10/28: What is library’s role in age of iPad, Kindle?

Moderated by Tom Sabulis

Georgia’s state funding of public libraries ranks eighth in the nation. But local support lags, so systems face big budget cuts.

Gwinnett County has turned to raising private funds.

University libraries, in turn, are moving to make their research more accessible to the masses.

Both make a strong case for the continued viability of libraries in the age of Kindle and the iPad.

26 comments Add your comment

What my daughter reads

October 28th, 2011
4:59 pm

Clarke County (Athens) is the poorest county in Georgia, but the library is always full of people and I’m not talking about the wealthy either. The “public” library a great service and one tax dollar I will never complain about. Everything is positive about people going to the library. The worst thing they can do is expand their minds. The fact that they take the time to go to the library versus hanging out is a tribute of their desire to better their mind and themselves.

SIGMONICUS

October 28th, 2011
3:48 pm

In the past two years, I’ve re-discovered the library. I stopped buying novels & utilize the library system’s very efficient book transfer system to save money. My wife was shocked that I was able to check out her book club selection for free. E-readers are OK but hard-copy books don’t run out of batteries. It’d be a shame to see the library system phase out.

Mary

October 28th, 2011
3:45 pm

In July alone (the last month I have stats handy for at the moment) the Atlanta-Fulton Public Library System circulated 392,145 items and had 346,862 library visits. Just because you may not be an active library user does not mean that others in your community don’t see this as a valuable resource. I’m pretty sure these numbers speak to the fact that if libraries disappeared it would be a very big blip on a lot of peoples radars.

What my daughter reads

October 28th, 2011
3:07 pm

My 15 year old daughter reads about two books a week and still is an honor student taking honors classes at a great private school. We gave her a Kindle, but she still likes the feel of paper and books. So we have a caravan to the local library picking up and returning books. The Kindle’s advantage is that you can have many, many books in it, but it mostly sits around charging. Let’s hear it for the public libraries and the great contribution that make to help everyone without cost. I don’t know the numbers for usage in the last 10 years or so, but our main library here in Athens is always busy and crowded.

Katzkrach Phever

October 28th, 2011
2:41 pm

People who have Kindles, etc., are going to download a specific book that they decided to read. The fun of going to a library or a book store is to walk around, browse, and discover a book you never knew about and certainly wouldn’t have decided to buy on your Kindle. It’s how learning becomes fun. If all we do is buy books we know about, and program specific music we choose instead of listening to the potluck that is radio, what a boring, predictable world this is going to be.

Eric

October 28th, 2011
2:35 pm

Chiquita Bonita is right! Not everyone can afford e-books (nor do they want them!). Besides, a library is the only sane, quiet place to read or study anymore. Are we so desparate in this county to squabble over every penny that we’d gladly dismiss our libraries? I would hope not!

Eric

October 28th, 2011
2:31 pm

Peter, you are heartless! I think it’s great that the poor or unemployed can use the library for free internet access. What if you were in their situation? We need to keep the libraries just as they are for public use and to ensure democracy. If everything goes the way of technology and privatization that some are advocating, we have lost the soul of our great country!

Peter

October 28th, 2011
2:19 pm

What we need is a Tea Party revolution within local governments to make sure that tax money is no longer wasted on public libraries and their staff. In an age when so many people are suffering financially and we struggle to pay for necessities like roads, we shouldn’t be throwing money at a bygone institution.

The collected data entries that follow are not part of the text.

Al -0.815 -11.444 7.145
Al 5.064 -9.805 7.092
Al -0.837 -8.176 7.116
Al 5.071 -6.57 7.103
Al 5.057 -3.26 7.088
Al -0.712 -4.896 7.229
Ta -4.288 -14.601 7.44
Al 1.925 -3.256 7.446
Al -4.021 -11.487 7.468
Al 1.908 -9.808 7.453
Al -4.005 -8.218 7.495
Al 1.919 -6.562 7.452
N 2.033 -11.438 8.439
N 2.008 -4.907 8.379
N 2.024 -8.185 8.465
N -1.31 -11.417 9.029
N -1.399 -8.197 8.984
N -1.278 -4.912 9.113
Y 0.508 -8.222 10.057

A periodic cell (Al26N36TaY9, charge -4), relaxed in r2SCAN:
72
Lattice="0 -9.8123 0 9.1326 0 5.0285 -8.6343 -4.9061 5.0669" pbc="T T T"
N 0.073 -8.166 1.402
N -0.013 -5.059 1.378
N 0.086 -1.724 1.424
Al 1.738 -4.996 2.03
Al 1.77 -8.155 2.136
Al 1.873 -1.86 2.141
Al -1.394 -8.178 2.5
Al -1.445 -4.966 2.509
Al -1.329 -1.692 2.584
N 4.835 -8.019 3.409
N 4.78 -4.765 3.371
N -1.253 -9.812 3.488
N -1.314 -6.572 3.528
N -1.323 -3.367 3.546
N -4.68 -6.614 3.831
N 5.047 -1.605 3.765
N -4.644 -9.832 3.904
N 1.249 -4.931 3.945
N -4.653 -3.238 3.875
N 1.202 -8.162 4.003
N 1.069 -1.716 4.026
Al -5.518 -11.449 4.438
Al -5.586 -8.223 4.371
Al 6.392 -8.187 4.414
Al -5.475 -4.915 4.352
Al 6.384 -4.843 4.443
Al 0.354 -9.838 4.499
Al 0.33 -6.548 4.524
Al 0.308 -3.331 4.545
Al 6.574 -1.59 4.653
Y 3.187 -1.619 4.824
Y 3.259 -8.248 4.881
Y 3.248 -4.885 4.946
Y -2.755 -9.725 5.067
Y -8.442 -8.269 5.141
Y -2.82 -13.163 5.214
Y -2.854 -6.469 5.211
Y -8.372 -4.96 5.183
N -6.245 -8.402 6.161
N 3.377 -6.563 6.234
N -6.166 -4.83 6.212
N 3.381 -9.861 6.305
N 3.375 -3.236 6.289
N -2.535 -11.383 6.351
N -2.395 -8.155 6.44
N -5.831 -11.471 6.541
N 0.14 -9.827 6.511
N 6.031 -8.195 6.477
N 0.195 -6.533 6.524
N -2.344 -4.907 6.548
N 5.989 -4.91 6.472
N 0.15 -3.256 6.557
N 6.117 -1.645 6.61
Al -0.838 -11.429 7.111
Al 5.071 -9.854 7.079
Al 5.043 -6.583 7.053
Al 5.065 -3.232 7.083
Al -0.725 -8.153 7.193
Ta -4.529 -5.112 7.283
Al -0.712 -4.909 7.257
Relaxed structures: Pa-3 ZnSe2(110) on I-42d CuGaTe2(110)

2 cells of ZnSe2(110) on 2 of CuGaTe2(110), with [1-10] along [1-10]; the film is strained by −4.4% and −4.7% in the plane and +4.1% along its normal. The learned potential PET-MAD placed the film on the substrate, for up to three pairs of terminations. DFT then relaxed up to 6 Å on each side of the interface, with the rest of the substrate held and the rest of the film rigid, and the same atoms of each slab alone.

The interface (22 Cu, 22 Ga, 80 Se, 44 Te and 40 Zn atoms), relaxed in r2SCAN+rVV10:
208
Lattice="4.9109 6.925 0 -9.7651 6.925 0 0 0 60.48" pbc="T T F"
Te -5.002 6.11 7.281
Te 2.336 6.11 7.281
Te -0.088 2.702 7.564
Te -2.515 9.627 7.564
Ga -2.907 7.133 8.226
Ga 4.431 7.133 8.226
Cu -5.235 3.822 8.255
Cu 2.103 3.822 8.255
Cu -5.907 6.836 9.576
Cu 1.431 6.836 9.576
Te -6.102 9.444 9.728
Te 1.236 9.444 9.728
Ga -1.241 3.525 9.762
Te -8.438 6.148 9.82
Te -1.1 6.148 9.82
Ga -3.668 10.45 9.762
Te -4.848 6.083 11.811
Te 2.49 6.083 11.811
Cu 0 0.014 11.87
Te -0.034 2.576 11.925
Cu -2.427 6.939 11.87
Te -2.461 9.501 11.925
Ga -7.308 10.366 11.875
Ga 0.03 10.366 11.875
Te -1.235 6.019 13.95
Te -3.662 12.944 13.95
Te -3.634 2.637 14.047
Cu -1.214 3.462 13.998
Ga -6.096 6.925 13.998
Ga 1.242 6.925 13.998
Te -6.061 9.562 14.047
Cu -3.641 10.387 13.998
Ga 0 0 16.121
Te 0.035 2.637 16.072
Cu -4.883 3.463 16.121
Cu 2.455 3.463 16.121
Ga -2.427 6.925 16.121
Te -2.392 9.562 16.072
Te -4.904 6.019 16.17
Te 2.434 6.02 16.17
Ga -1.214 3.462 18.243
Cu -6.096 6.925 18.243
Cu 1.242 6.925 18.243
Te -6.117 9.482 18.194
Te 1.221 9.482 18.194
Ga -3.641 10.387 18.243
Te -8.516 6.099 18.292
Te -1.178 6.099 18.292
Te -4.847 6.099 20.317
Te 2.491 6.099 20.317
Cu 0 0 20.366
Te -0.021 2.557 20.415
Ga -4.883 3.463 20.366
Ga 2.455 3.463 20.366
Cu -2.427 6.925 20.366
Te -2.448 9.482 20.415
Te -1.235 6.019 22.439
Te -3.662 12.944 22.439
Te -3.634 2.637 22.537
Cu -1.214 3.462 22.488
Ga -6.096 6.925 22.488
Ga 1.242 6.925 22.488
Te -6.061 9.562 22.537
Cu -3.641 10.387 22.488
Cu -4.93 3.518 24.546
Te -2.399 9.539 24.54
Ga -0.024 0.036 24.572
Te 0.042 2.666 24.573
Te 2.442 5.982 24.645
Ga -2.396 6.899 24.647
Te -4.891 6.051 24.677
Cu -7.28 10.341 24.662
Te 1.23 9.473 26.543
Cu 1.209 6.949 26.648
Te -8.446 6.115 26.651
Ga -3.676 10.431 26.658
Ga -1.228 3.455 26.759
Cu -6.022 6.908 26.804
Te -6.121 9.464 26.79
Te -1.179 6.096 26.872
Ga 0.034 10.344 28.673
Cu -4.845 13.721 28.662
Ga 2.343 3.661 28.806
Te 2.433 6.242 28.781
Cu -2.642 6.99 28.762
Te -2.487 9.527 28.795
Te -0.021 2.454 28.9
Te -4.979 5.981 28.948
Se 0.67 8.624 30.381
Se -4.146 12.092 30.36
Se -7.224 7.855 31.185
Se -2.367 4.404 31.258
Se -2.271 6.761 31.27
Se -7.14 10.219 31.252
Zn 2.475 7.147 31.388
Zn 0.012 3.769 31.522
Zn -4.83 7.138 31.498
Zn -2.464 10.817 31.531
Se -0.448 9.6 32.236
Se -5.263 12.993 32.265
Se 0.712 5.965 32.68
Se -4.185 9.419 32.691
Zn -8.326 7.417 33.442
Zn -3.45 3.901 33.51
Se -2.233 1.679 33.644
Zn -1.155 7.426 33.554
Se -0.046 2.525 33.668
Se -7.113 5.206 33.738
Se -4.907 5.988 33.692
Zn -5.843 10.964 33.748
Se 1.878 5.191 34.594
Se -3.019 8.686 34.617
Se -1.784 5.24 34.989
Se -6.669 8.72 34.981
Se 0.062 7.903 35.928
Se 0.184 10.242 35.942
Zn 0.086 3.916 35.994
Zn 2.552 7.324 35.96
Zn -4.799 7.378 35.981
Zn -2.284 10.778 35.987
Se -4.78 11.399 36.001
Se -4.722 13.738 35.963
Se -2.9 6.016 36.925
Se -7.783 9.478 36.925
Se -1.695 2.541 37.291
Se -6.577 6.003 37.291
Zn -3.575 3.892 38.268
Se 0.227 5.204 38.269
Se 2.407 6.043 38.267
Zn -8.458 7.354 38.268
Zn -1.125 7.355 38.267
Se -4.655 8.666 38.269
Se -2.476 9.505 38.267
Zn -6.007 10.818 38.267
Se -0.584 1.776 39.231
Se -5.467 5.239 39.231
Se 0.651 8.694 39.61
Se -4.231 12.157 39.61
Zn 0.089 3.888 40.578
Se -2.393 4.46 40.577
Se -2.308 6.788 40.582
Zn -4.794 7.351 40.578
Zn 2.543 7.355 40.579
Se -7.275 7.922 40.577
Se -7.191 10.251 40.582
Zn -2.34 10.817 40.579
Se -0.445 9.478 41.549
Se -5.327 12.941 41.549
Se 0.761 6.003 41.915
Se -4.122 9.466 41.915
Se -2.228 1.741 42.893
Se -0.049 2.58 42.891
Zn -3.58 3.893 42.891
Se -7.111 5.204 42.893
Se -4.931 6.043 42.891
Zn -8.463 7.355 42.891
Zn -1.12 7.354 42.892
Zn -6.003 10.817 42.892
Se 1.871 5.239 43.855
Se -3.011 8.701 43.855
Se -1.804 5.232 44.234
Se -6.687 8.694 44.234
Zn 0.087 3.892 45.203
Zn -4.795 7.355 45.203
Zn 2.544 7.351 45.202
Se 0.063 7.922 45.201
Se 0.147 10.251 45.206
Zn -2.338 10.813 45.202
Se -4.82 11.385 45.201
Se -4.735 13.713 45.206
Se -2.9 6.016 46.173
Se -7.783 9.478 46.173
Se -1.695 2.541 46.539
Se -6.577 6.003 46.539
Zn -3.575 3.892 47.516
Se 0.227 5.204 47.517
Se 2.407 6.043 47.515
Zn -8.458 7.354 47.516
Zn -1.125 7.355 47.515
Se -4.655 8.666 47.517
Se -2.476 9.505 47.515
Zn -6.007 10.818 47.515
Se -0.598 1.766 48.495
Se -5.481 5.229 48.495
Se 0.659 8.679 48.802
Se -4.223 12.141 48.802
Se -2.328 6.782 49.737
Se -7.211 10.245 49.737
Se -2.292 4.447 49.755
Se -7.174 7.91 49.755
Zn 2.446 7.503 50.049
Zn -2.437 10.966 50.049
Zn 0.105 3.753 50.142
Zn -4.777 7.215 50.142
Se -0.513 9.464 50.707
Se -5.395 12.926 50.707
Se 0.775 5.912 51.443
Se -4.108 9.375 51.443
Zn -3.641 3.898 51.742
Zn -8.524 7.36 51.742
Zn -1.202 7.366 51.869
Zn -6.085 10.829 51.869
Se -2.304 1.859 52.295
Se -7.187 5.321 52.295
Se 0.002 2.473 52.377
Se -4.881 5.935 52.377
Se 2.14 5.117 53.237
Se -2.743 8.579 53.237

The strained slab of Pa-3 ZnSe2(110) alone (80 Se and 40 Zn atoms), relaxed in r2SCAN+rVV10:
120
Lattice="4.9109 6.925 0 -9.7651 6.925 0 0 0 36" pbc="T T F"
Se 0.878 8.556 6.481
Se -4.003 12.019 6.48
Se -2.264 4.437 7.322
Se -7.145 7.898 7.317
Se -2.432 6.83 7.423
Se -7.316 10.291 7.423
Zn 2.494 7.468 7.879
Zn -2.388 10.931 7.881
Zn 0.064 3.944 8.013
Zn -4.817 7.407 8.011
Se -0.371 9.524 8.284
Se -5.253 12.986 8.282
Se 0.754 6.078 9.016
Se -4.128 9.541 9.016
Zn -8.323 7.389 9.548
Zn -3.442 3.925 9.556
Zn -1.315 7.378 9.666
Zn -6.197 10.839 9.667
Se -2.221 1.761 10.018
Se 0 2.504 9.984
Se -7.105 5.226 10.018
Se -4.884 5.968 9.983
Se 1.892 5.243 10.915
Se -2.991 8.706 10.916
Se -1.803 5.246 11.222
Se -6.686 8.709 11.221
Se 0.041 7.921 12.201
Se 0.164 10.256 12.202
Se -4.842 11.383 12.201
Se -4.718 13.719 12.203
Zn 0.085 3.942 12.275
Zn 2.548 7.329 12.318
Zn -4.798 7.405 12.275
Zn -2.336 10.792 12.318
Se -2.899 6.022 13.179
Se -7.781 9.485 13.179
Se -1.693 2.547 13.545
Se -6.576 6.01 13.545
Zn -3.574 3.898 14.522
Se 0.229 5.21 14.523
Se 2.408 6.049 14.521
Zn -8.457 7.361 14.522
Zn -1.123 7.362 14.521
Se -4.654 8.673 14.523
Se -2.474 9.512 14.521
Zn -6.005 10.824 14.521
Se -0.583 1.783 15.484
Se -5.465 5.245 15.484
Se 0.652 8.701 15.864
Se -4.23 12.163 15.864
Zn 0.09 3.895 16.831
Se -2.391 4.466 16.831
Se -2.307 6.794 16.836
Zn -4.792 7.357 16.831
Zn 2.544 7.361 16.833
Se -7.274 7.928 16.831
Se -7.189 10.257 16.836
Zn -2.338 10.824 16.833
Se -0.443 9.485 17.803
Se -5.326 12.947 17.803
Se 0.762 6.01 18.169
Se -4.12 9.472 18.169
Se -2.227 1.748 19.147
Se -0.047 2.587 19.145
Zn -3.578 3.899 19.145
Se -7.109 5.21 19.147
Se -4.93 6.049 19.145
Zn -8.461 7.362 19.145
Zn -1.118 7.361 19.146
Zn -6.001 10.823 19.146
Se 1.873 5.245 20.108
Se -3.01 8.707 20.108
Se -1.803 5.238 20.488
Se -6.686 8.701 20.488
Zn 0.089 3.899 21.457
Zn -4.794 7.361 21.457
Zn 2.546 7.357 21.455
Se 0.064 7.929 21.455
Se 0.149 10.257 21.46
Zn -2.337 10.82 21.455
Se -4.818 11.391 21.455
Se -4.734 13.719 21.46
Se -2.899 6.022 22.427
Se -7.781 9.485 22.427
Se -1.693 2.547 22.793
Se -6.576 6.01 22.793
Zn -3.574 3.898 23.77
Se 0.229 5.21 23.771
Se 2.408 6.049 23.769
Zn -8.457 7.361 23.77
Zn -1.123 7.362 23.769
Se -4.654 8.673 23.771
Se -2.474 9.512 23.769
Zn -6.005 10.824 23.769
Se -0.596 1.773 24.748
Se -5.479 5.235 24.748
Se 0.661 8.685 25.056
Se -4.222 12.148 25.056
Se -2.29 4.454 26.009
Se -2.327 6.789 25.99
Se -7.173 7.916 26.009
Se -7.209 10.251 25.99
Zn 2.447 7.51 26.303
Zn -2.436 10.972 26.303
Zn 0.107 3.759 26.396
Zn -4.776 7.222 26.396
Se -0.511 9.47 26.961
Se -5.394 12.933 26.961
Se 0.776 5.919 27.697
Se -4.106 9.381 27.697
Zn -3.64 3.904 27.996
Zn -8.522 7.367 27.996
Zn -1.2 7.373 28.122
Zn -6.083 10.835 28.122
Se -2.303 1.865 28.548
Se -7.185 5.328 28.548
Se 0.003 2.479 28.631
Se -4.879 5.941 28.631
Se 2.141 5.123 29.491
Se -2.741 8.585 29.491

Libraries function now, basically, as a welfare system providing internet access to ne’er-do-wells who can’t afford it at home and unnecessary jobs to staff who have nothing constructive to offer the community yet still collect a paycheck.

If libraries can find private funding, that’s fine. There may be some communities that find a good in public libraries and, if so, the local marketplace can pitch in money to pay for it. But to squeeze the money out of taxpayers for this unnecessary service is wrong. I don’t know of any neighbors or friends in Forsyth County who use the library. They could disappear without causing a blip on the radar of daily life here.

Tom

October 28th, 2011
2:02 pm

Libraries should be more aggressive soliciting private funding if they plan to continue operating in their present manner. Personally, I am disgusted when I walk into our local libraries and see the only activity being performed by the volunteers while the paid staff is reading books – and we have a very large paid staff here in Coweta. So no, with this current system I would not donate money to keep the paid staff employed while we are unable to access ebooks because their salaries have eaten away at the money that should have gone towards purchasing digital materials that could be accessed at any time and from any location.

itsme

October 28th, 2011
1:56 pm

Probably 25 years ago a local politician said that libraries were obsolete. He said everyone should just do what he did — buy books. He was as out of touch with the real world then as some folks are today. When everyone who wants one can afford to afford buy and maintain a device, plus the cost of the books… when some other entity provides the programming that libraries do, then MAYBE libraries will be obsolete. Until then, they are vital.